The author of The Death of Tragedy (1961), Language and Silence (1967), In Bluebeard's Castle (1971), After Babel (1975) and Real Presences (1989) is a small, elderly man. He was born into a trilingual - French, German, English-speaking - household in Paris in 1929, to a father who loved books and seemed the perfect companion for him, someone who for a long time knew more, and a "radiant" Viennese mother "who would habitually begin a sentence in one tongue and end it in another".
His Jewishness is more important to him than nationality - "I am a Jew who writes" - but he does not speak Hebrew. He has often referred to himself as a chess player and did so several times during our interview and he certainly lives on the attack, making remarks such as "take that down with your shorthand" or "if you get everything else wrong at least try to get this right".
Asking him about his childhood is another waste of time, as he tells me it is "all in a little book I wrote, Errata, which you should read" and waves me away. I have read that book and say so but he doesn't appear to hear me. In it, Steiner is more concerned with chronicling his developing intellect - such as the day in Chicago when he explained Henry James to a group of older students and realised he was a teacher - than he is in recording the small but vital observations which shape a life. It is an interesting, if cold, book, lacking in atmosphere, barely an autobiography, more a professional account. Steiner's rhetorical, ideas-based criticism, preoccupied as it is by 20th-century totalitarianism, war and the Holocaust ("History has always been a witches' Sabbath"), while preaching to the converted ("I am sorry to admit I have been vindicated"), has never inspired me to race off to read a particular book, whereas so many critics and reviewers achieve exactly that result.
Where is his ideal home of the mind? In what literature does he most feel at ease? "Trees have roots; I, fortunately, have legs. I have many passports." He agrees that the fundamental dilemma of the compulsive reader is that no matter how much one reads, there is always so much more. Even when his ideas are at their most exciting, Steiner's prose is not beautiful. It is formal, dogged and mannered. He says the only way to appreciate a literature is to know its language, and admits to being frustrated by his lack of Hebrew. According to Goethe, "no monoglot truly knows his own language". It is a dictum Steiner has abided by. He says, "I ache for translation" and later adds, "Thank God, Kafka wrote in German." Steiner says he could make nothing of Japanese or Chinese literature because "I don't have those languages". Not having Russian did not, however, prevent him from writing his critical work, Tolstoy or Dostoevsky.

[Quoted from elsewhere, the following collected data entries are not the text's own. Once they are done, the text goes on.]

Calculated properties

When O3Sc2 (R-3, No. 148) is calculated with rigid-ion Morse (force field), the cell volume per atom is 12.4 Å³ per atom. Experiment gives O3Sc2 (Ia-3) a volume of 11.89 Å³/atom (296 K, diffraction).
We ran PBE+rVV10L on BrMoP (P-6m2, No. 187) and found that its calculated bandgap is 0.00 eV.
We ran SevenNet-l3i5+D3(BJ) (machine-learned potential) on ordered InSe0.5S0.5 (R3m, No. 160) and found that its compression modulus is 34 GPa.
When cubic CsSnBr3 (Pm-3m) is calculated with GLLB-SC, the CBM effective mass is 0.15 m_e.
When Cd3SeTe2 (Imm2, No. 44) (+3.6% shear strain between [010] and [100]) is calculated with PBE+D3(BJ), the calculated bandgap is 0.56 eV.
We ran PET-OMAD-S (machine-learned potential) on ordered Sn0.25Ge0.125Si0.625 (Cmm2, No. 35) and found that its formation energy per atom is 0.10 eV per atom.
When CaNb2O6 (Pbcn) (+1.5% biaxial strain in the (001) plane) is calculated with PBE0@PBE, the calculated direct band gap is 6.580 eV.
We ran DFT-r2SCAN on Ba2O6TiZr (Fm-3m, No. 225) (+1.5% uniaxial strain along [110]) (remark: doubtful: the result may have an error that comes from the set-up or the analysis) and found that its CBM effective mass is 0.67 m_e.
When fcc Pd is calculated with AM05, the DOS at EF is 2.419 states/eV per atom, the average Fermi velocity is 2.703 10⁵ m/s, the arithmetic mean of the Voigt and Reuss shear moduli is 56.47 GPa, the Young's modulus E in the Hill approximation is 155.1 GPa, the elastic stiffness coefficient c11 is 247.8 GPa and the elastic stiffness coefficient c12 is 183.1 GPa. In experiments on Pd (Fm-3m), the shear modulus is 48.1 GPa (293 K), the Young's modulus is 113 GPa (291 K), the C11 is 234.1 GPa (0 K, adiabatic) and the C12 is 176.1 GPa (0 K, low-temperature limit).
When ordered Sn0.375Si0.625 (C2/c, No. 15) is calculated with PET-OMAD-S (machine-learned potential), the compression modulus is 63 GPa.
When Eu2Ga5Ru3 (Ibam, No. 72) is calculated with PBE+U, the largest atomic spin magnetic moment is 6.690 μB.
When Co2O3Sr (Cmmm, No. 65) (no spin) is calculated with DFT-PBEsol (remark: doubtful: it includes the strain energy of another functional's geometry), the E − E(FM start) is 77.84 meV per Co atom.
When HfZrN2 (Fdd2) is calculated with LAK (remark: doubtful: it includes the strain energy of another functional's geometry), the configurational energy (P-6m2 ordering taken as zero) is 1.530 meV atom⁻¹.
We ran revTPSS on O4SiW (Cmmm, No. 65) (remark: doubtful: it includes the strain energy of another functional's geometry) and found that its formation energy per atom is -2.19 eV per atom.
When Fe2O6PbSn (Fm-3m, No. 225) is calculated with DFT-PBEsol, the D_calc is 7.993 g/cm3, the mean nearest-neighbour (NN) spacing is 2.064 angstrom, the lattice parameter a is 7.626 angstrom and the Fe-site bond length averaged over the 6 nearest neighbours is 1.906 angstrom.
We ran GW (G0W0@PBEsol) on La2MoO6 (R-3, No. 148) and found that its calculated direct band gap is 3.997 eV. Measurements on La2MoO6 (I-42m) find a band gap of 3.65 eV (powder, absorption edge from reflection spectrum).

His fiction is more about ideas than stories; he admits he lacks the "mysterious innocence" of the creative writer. Perhaps he is too clever to write fiction? "This may be so." Referring to Elias Canetti as "the only person I have met who would say `Goethe and I' ", Steiner laughs and says, "he wrote a masterpiece": Auto Da Fe (1946). He smiles and it is possible to get a glimpse of his other self, the one who is humbled before creative genius.
George Steiner, polymath and prophet, the self-proclaimed "teacher's teacher", may well be one of the cleverest men in the world, but he is not, perhaps, among the most courteous.